Problems to work on:
• A. According to the harbor scene text, approximately how deep will the water be at the point where the styrene dam and the layout edge meet?
• B. List every water product that the harbor scene text mentions by name.

Text section:
......
Hello all! I am in need of some advice from modelers who have already taken on this task... I am preparing to pour water for a harbor and beach scene. I have a few questions before moving forward as I want to get this right the first time.
A few things to know....
1. This water will come to the edge of my layout and at the point where the styrene dam (which will be removed once water sets) and layout edge meet, it will approximately be 1.5" deep.
2. The water will be poured around bridge abutments, around trestle supports, and fade up to a beach where the water will gradually become more shallow.
3. Everything has been properly sealed, painted, leveled, and detailed to prevent leaks.
So now, what kind of water do I use? Should I use Envirotex, Woodland Scenics realistic water, Woodland Scenics Deep Pour water? How deep of a pour should I do at a time? Will there be any shrinking of the hardened water over time? Also, I will have boats, people, animals on/in the water...
......
Supplied data:
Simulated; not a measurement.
{"material": "amorphous SiO₂/largely crystalline HfO₂ with an oxide layer of 75% Ca and 25% Sc", "family": "dipole layers between amorphous silica and largely crystalline hafnia", "design": {"dopant": "Ca", "codopant": "Sc", "share": 25}, "added_cations_1e14_per_cm2": {"Ca": 5.44, "Sc": 1.81}, "method": "Learned potentials made this structure. NEP89 quenched the two films, and PET-MAD relaxed them, and then, with every mass set to 25 u, melted the middle of the stack at 5000 K, held it at 3200 K for 4.5 ps, cooled it to 1400 K in 9 ps and then to 100 K, and relaxed it. r²SCAN at 500 eV (PAW, Γ point, dipole correction) then relaxed it for up to 12 steps, towards 0.12 eV/Å. Atoms tagged 0 stayed where the potentials put them, and those tagged 2 moved as one body. The undoped stacks' and crystalline oxides' values were calculated beforehand in the DFT code, with the same PAW files. A threshold shift is the vacuum step of a blank, which is the same stack with a layer of HfO₂, less this stack's.", "check_against_measurements": "This method missed its check: for six elements, differences between mean shifts were 0.32 V off, where 0.25 was allowed and predicting no change gives 0.44. That supports a large change's direction, and not its size. The other quantities are unchecked. No measured shift was compared for Ca. Measured with Sc alone, in other stacks: −0.05 V for a whole film of its oxide, with fixed charge taken out (Adachi et al., ECS Transactions 11(4), 157, 2007).", "limits": "There is no silicon channel, gate metal or fixed charge, and the layer was put at the interface by hand. The potentials have no explicit long-range electrostatics. PET-MAD's energies favour large dipoles more than r²SCAN's do, so it probably exaggerates differences between layers. The slab's free faces can set its gap. The melt's height is fixed by an assumed volume for each oxide, which the added thickness mostly repeats.", "note": "This is one small glass. Its step scatters from glass to glass by 0.6 to 1.2 V, depending on the layer, so only the mean of many is a prediction. A state's shares are as the DFT code divides it among the atoms, and another division would give other shares.", "zero_of_the_shifts": "The blank only adds HfO₂ to HfO₂, which should shift nothing, yet its vacuum step lies 0.26 ± 0.05 V from that of the stack with no layer, for an unknown cause. So the zero of these shifts is unsure by about that much, and those from the blank were mostly more negative than the measured ones.", "threshold_shift_of_all_cells_V": {"mean": -0.64, "standard_error": 0.078, "cells": 128, "mean_from_the_stack_with_no_layer": -0.376}, "r2SCAN": {"vacuum_step_hafnia_less_silica_eV": -0.971, "slab_gap_eV": 3.298, "highest_filled_state_shares": {"O": 0.94, "Si": 0.01, "Hf": 0.02, "Ca": 0.02, "Sc": 0.0}, "lowest_empty_state_shares": {"O": 0.4, "Si": 0.0, "Hf": 0.59, "Ca": 0.0, "Sc": 0.01}, "threshold_shift_V": -0.709, "largest_force_left_eV_per_angstrom": 0.101, "dopants": {"Ca": {"effective_coordination_number": 4.98, "oxygen_bond_angstrom": 2.35, "share_of_its_oxygens_on_Si": 0.61, "share_of_its_oxygens_on_Hf": 0.57}, "Sc": {"effective_coordination_number": 5.09, "oxygen_bond_angstrom": 2.077, "share_of_its_oxygens_on_Si": 0.18, "share_of_its_oxygens_on_Hf": 0.82}}, "Si_O_Si_bridges": 42, "oxygens_on_one_Si": 12, "O_O_bonds": 0}, "structure_from_the_learned_potentials": {"cell_angstrom": [10.5, 10.5, 29.0], "elements": "O O Si O O Si O Si Si O O O Si O O O O O O O O O O Si O O O O O Si Si O Si Si O O O O Si O O O O Si Si O Si Si Si O O Si Si O Si O O O Si O O O Si O Si O O Si O O O Si O O Hf O O O Hf O Hf O O O O O O Hf O O Hf O O O O O Hf O Hf O Hf O Hf O Hf Hf O Hf Hf Hf O Hf O O Hf O O Hf O Hf O Hf O O O O O O O O Hf Hf O Hf O O O O Hf O Hf O O O Ca Sc O O O O Ca O Ca Ca O O Ca Ca O Sc O", "tags": "10111001000001111011110001100110010111100010001010000010110100100001101012122121121112211211112112221122221222212121212211221221111211122221121211111111111111111", "positions_angstrom": [[6.64, 7.25, 11.46], [4.267, 9.809, 8.996], [2.602, 2.416, 11.438], [9.875, 2.53, 14.258], [1.758, 3.79, 11.853], [1.011, 0.326, 6.949], [6.202, 9.382, 7.076], [5.576, 2.246, 15.349], [4.406, 6.244, 7.417], [1.91, 1.123, 5.847], [3.037, 5.492, 7.808], [6.726, 3.792, 5.388], [10.164, 8.204, 6.836], [1.017, 6.317, 10.292], [9.991, 0.825, 11.966], [2.173, 1.306, 12.58], [8.414, 2.93, 11.987], [7.624, 4.59, 7.806], [2.513, 9.646, 10.901], [6.994, 1.905, 16.046], [5.137, 6.025, 13.761], [2.687, 1.506, 10.06], [8.337, 10.475, 8.066], [10.288, 6.881, 9.377], [7.386, 8.302, 9.114], [2.105, 4.077, 9.572], [8.233, 9.381, 11.361], [5.408, 3.419, 7.67], [9.9, 5.67, 8.371], [2.88, 10.342, 12.369], [9.172, 9.986, 12.516], [10.489, 1.35, 7.654], [3.357, 1.663, 6.374], [2.035, 5.152, 10.817], [8.288, 2.269, 6.734], [7.695, 7.08, 14.587], [3.21, 5.884, 11.583], [4.169, 2.768, 11.781], [7.785, 7.988, 10.647], [9.252, 4.658, 5.884], [2.946, 2.609, 7.655], [0.332, 9.541, 6.223], [4.508, 0.157, 12.273], [2.288, 4.052, 7.983], [7.985, 3.82, 6.416], [8.599, 2.178, 9.37], [7.592, 2.564, 10.611], [4.647, 9.438, 7.455], [2.826, 10.46, 9.512], [0.233, 6.815, 6.201], [1.908, 10.267, 8.173], [6.268, 4.406, 8.659], [8.918, 1.454, 7.972], [4.84, 5.424, 6.052], [8.862, 6.651, 15.601], [10.433, 8.205, 8.45], [2.571, 9.278, 13.488], [6.706, 3.885, 10.136], [7.622, 9.087, 7.729], [9.123, 7.047, 10.504], [4.16, 0.255, 6.602], [5.475, 5.844, 8.626], [9.189, 1.841, 13.024], [4.175, 7.852, 7.208], [10.364, 5.351, 6.839], [8.543, 8.26, 6.676], [1.026, 4.237, 6.982], [5.269, 1.619, 12.257], [8.324, 0.467, 13.586], [4.233, 2.712, 5.458], [4.36, 1.229, 15.761], [5.255, 3.833, 6.073], [1.875, 6.95, 14.772], [6.704, 0.692, 23.552], [6.316, 2.459, 19.452], [6.707, 4.191, 23.562], [1.452, 0.69, 23.553], [2.405, 2.229, 17.603], [2.748, 9.432, 23.183], [0.525, 10.357, 15.635], [6.757, 5.714, 19.26], [9.474, 2.44, 21.793], [5.573, 0.642, 20.049], [0.318, 6.006, 18.058], [9.926, 7.848, 16.07], [9.145, 7.692, 23.605], [6.752, 5.938, 21.6], [6.04, 5.898, 15.555], [5.568, 4.264, 20.074], [6.748, 9.441, 21.595], [1.785, 5.88, 19.4], [2.888, 6.047, 17.602], [5.735, 7.634, 19.587], [8.362, 9.279, 18.094], [6.753, 2.448, 21.598], [0.339, 8.016, 19.751], [9.416, 2.429, 19.13], [1.5, 5.936, 21.6], [2.75, 2.435, 23.186], [6.704, 7.693, 23.554], [6.796, 9.596, 19.35], [5.419, 9.625, 17.943], [8.0, 9.438, 23.179], [4.22, 9.434, 21.793], [0.086, 0.689, 22.079], [8.001, 2.438, 23.183], [7.884, 1.112, 19.225], [8.001, 5.938, 23.185], [2.749, 5.933, 23.188], [0.086, 7.688, 22.079], [3.894, 7.686, 23.61], [0.929, 8.744, 14.641], [3.898, 4.184, 23.612], [5.766, 2.113, 13.688], [5.334, 7.686, 22.082], [2.952, 7.571, 19.73], [4.223, 5.936, 21.8], [1.975, 9.285, 19.516], [1.452, 7.685, 23.555], [0.089, 4.189, 22.083], [2.95, 0.566, 19.647], [1.98, 2.303, 19.569], [9.145, 0.686, 23.604], [9.472, 9.44, 21.787], [4.999, 7.586, 16.085], [3.893, 0.68, 23.606], [1.503, 2.445, 21.599], [2.82, 9.227, 17.686], [0.292, 3.851, 19.895], [2.863, 4.165, 19.358], [4.347, 7.739, 17.867], [5.34, 4.188, 22.087], [9.865, 5.424, 15.272], [3.669, 4.024, 17.328], [2.238, 4.166, 15.795], [4.225, 2.438, 21.799], [1.499, 9.436, 21.596], [9.148, 4.187, 23.606], [5.334, 0.686, 22.08], [8.271, 6.936, 19.664], [9.417, 7.564, 18.288], [1.456, 4.188, 23.561], [8.043, 6.323, 17.034], [9.473, 5.938, 21.796], [3.226, 4.934, 13.784], [1.181, 5.822, 16.17], [5.444, 5.528, 17.675], [9.877, 2.187, 17.284], [4.914, 3.799, 15.647], [7.233, 4.55, 14.726], [1.194, 1.985, 15.671], [7.862, 3.831, 18.94], [8.718, 0.277, 16.254], [8.628, 3.582, 15.962], [4.89, 2.484, 18.11], [0.303, 0.991, 19.855], [7.354, 5.505, 12.805], [4.56, 7.574, 12.314], [10.077, 8.855, 13.194], [4.0, 0.613, 17.621], [6.452, 1.512, 11.119]]}, "structure_after_r2SCAN": {"cell_angstrom": [10.5, 10.5, 29.0], "elements": "O O Si O O Si O Si Si O O O Si O O O O O O O O O O Si O O O O O Si Si O Si Si O O O O Si O O O O Si Si O Si Si Si O O Si Si O Si O O O Si O O O Si O Si O O Si O O O Si O O Hf O O O Hf O Hf O O O O O O Hf O O Hf O O O O O Hf O Hf O Hf O Hf O Hf Hf O Hf Hf Hf O Hf O O Hf O O Hf O Hf O Hf O O O O O O O O Hf Hf O Hf O O O O Hf O Hf O O O Ca Sc O O O O Ca O Ca Ca O O Ca Ca O Sc O", "tags": "10111001000001111011110001100110010111100010001010000010110100100001101012122121121112211211112112221122221222212121212211221221111211122221121211111111111111111", "positions_angstrom": [[6.607, 7.262, 11.467], [4.267, 9.809, 8.996], [2.605, 2.296, 11.438], [10.119, 2.417, 14.003], [1.805, 3.676, 11.824], [1.011, 0.326, 6.949], [6.202, 9.382, 7.076], [5.895, 1.933, 15.042], [4.406, 6.244, 7.417], [1.91, 1.123, 5.847], [3.037, 5.492, 7.808], [6.726, 3.792, 5.388], [10.164, 8.204, 6.836], [1.005, 6.295, 10.315], [10.081, 0.798, 11.7], [2.246, 1.157, 12.588], [8.405, 2.816, 11.912], [7.624, 4.59, 7.806], [2.427, 9.589, 10.831], [7.286, 1.687, 15.812], [5.451, 5.529, 13.412], [2.702, 1.468, 10.038], [8.337, 10.475, 8.066], [10.288, 6.881, 9.377], [7.386, 8.302, 9.114], [2.05, 4.067, 9.552], [8.293, 9.352, 11.277], [5.408, 3.419, 7.67], [9.9, 5.67, 8.371], [2.963, 10.203, 12.258], [9.375, 9.917, 12.303], [10.489, 1.35, 7.654], [3.357, 1.663, 6.374], [2.041, 5.117, 10.815], [8.288, 2.269, 6.734], [7.918, 6.823, 14.163], [3.258, 5.787, 11.557], [4.196, 2.634, 11.796], [7.754, 7.96, 10.642], [9.252, 4.658, 5.884], [2.946, 2.609, 7.655], [0.332, 9.541, 6.223], [4.562, 0.034, 12.043], [2.288, 4.052, 7.983], [7.985, 3.82, 6.416], [8.599, 2.178, 9.37], [7.572, 2.521, 10.549], [4.647, 9.438, 7.455], [2.822, 10.421, 9.493], [0.233, 6.815, 6.201], [1.908, 10.267, 8.173], [6.268, 4.406, 8.659], [8.918, 1.454, 7.972], [4.84, 5.424, 6.052], [9.111, 6.351, 15.117], [10.433, 8.205, 8.45], [2.831, 9.123, 13.388], [6.724, 3.899, 10.143], [7.622, 9.087, 7.729], [9.08, 6.98, 10.476], [4.16, 0.255, 6.602], [5.475, 5.844, 8.626], [9.318, 1.75, 12.841], [4.175, 7.852, 7.208], [10.364, 5.351, 6.839], [8.543, 8.26, 6.676], [1.026, 4.237, 6.982], [5.347, 1.455, 12.06], [8.592, 0.335, 13.465], [4.233, 2.712, 5.458], [4.712, 0.852, 15.33], [5.255, 3.833, 6.073], [2.191, 6.792, 14.467], [6.991, 0.28, 23.031], [6.599, 2.057, 18.912], [6.994, 3.779, 23.041], [1.739, 0.278, 23.032], [2.681, 1.857, 17.097], [3.035, 9.02, 22.662], [0.742, 10.082, 15.405], [7.024, 5.337, 18.83], [9.761, 2.027, 21.272], [5.855, 0.244, 19.516], [0.564, 5.607, 17.532], [10.122, 7.567, 15.643], [9.432, 7.279, 23.084], [7.039, 5.526, 21.079], [6.346, 5.516, 15.189], [5.84, 3.846, 19.554], [7.036, 9.029, 21.074], [2.024, 5.524, 18.895], [3.136, 5.668, 17.126], [5.985, 7.257, 19.137], [8.622, 8.876, 17.644], [7.04, 2.036, 21.077], [0.631, 7.568, 19.257], [9.683, 2.062, 18.72], [1.787, 5.524, 21.079], [3.038, 2.023, 22.665], [6.991, 7.28, 23.032], [7.049, 9.176, 18.864], [5.689, 9.195, 17.43], [8.287, 9.026, 22.658], [4.507, 9.022, 21.272], [0.373, 0.277, 21.558], [8.288, 2.025, 22.662], [8.174, 0.713, 18.673], [8.288, 5.526, 22.664], [3.036, 5.521, 22.667], [0.373, 7.276, 21.558], [4.181, 7.273, 23.089], [1.111, 8.504, 14.377], [4.186, 3.772, 23.091], [6.096, 1.858, 13.393], [5.622, 7.274, 21.561], [3.225, 7.209, 19.211], [4.51, 5.524, 21.278], [2.232, 8.911, 19.002], [1.739, 7.273, 23.034], [0.376, 3.777, 21.562], [3.228, 0.176, 19.128], [2.243, 1.909, 19.05], [9.432, 0.274, 23.083], [9.759, 9.028, 21.266], [5.173, 7.22, 15.506], [4.18, 0.268, 23.085], [1.79, 2.033, 21.078], [3.077, 8.84, 17.169], [0.559, 3.485, 19.416], [3.097, 3.787, 18.882], [4.609, 7.342, 17.353], [5.627, 3.776, 21.566], [10.161, 5.188, 14.747], [3.884, 3.646, 16.892], [2.523, 3.807, 15.327], [4.512, 2.026, 21.278], [1.786, 9.024, 21.075], [9.435, 3.774, 23.085], [5.621, 0.274, 21.559], [8.531, 6.576, 19.196], [9.679, 7.174, 17.819], [1.743, 3.776, 23.04], [8.33, 5.93, 16.556], [9.76, 5.526, 21.275], [3.651, 4.374, 13.4], [1.475, 5.483, 15.662], [5.698, 5.267, 17.251], [10.206, 1.907, 16.901], [5.214, 3.463, 15.296], [7.58, 4.258, 14.354], [1.426, 1.689, 15.201], [8.143, 3.475, 18.439], [8.973, 0.038, 15.999], [8.939, 3.426, 15.75], [5.106, 2.098, 17.661], [0.583, 0.569, 19.351], [7.506, 5.316, 12.396], [4.612, 7.43, 12.798], [10.379, 8.801, 12.843], [4.265, 0.197, 17.151], [6.416, 1.43, 10.83]]}, "run_times": ["melt and quench of 2 cells with the learned potential PET-MAD, 64 runs (161 atoms): 2,062 to 7,058 s each on 4 vCPUs (AMD EPYC, Intel Xeon).", "r²SCAN relaxation, 128 runs (161 atoms): 92 to 856 s each on 16 vCPUs (AMD EPYC, Intel Xeon).", "HSE06 single point, 4 runs (161 atoms): 427 to 442 s each on 16 vCPUs (AMD EPYC)."]}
......
Outputs for the tasks:
• A. Approximately 1.5" deep.

• B.
- Envirotex
- Woodland Scenics realistic water
- Woodland Scenics Deep Pour water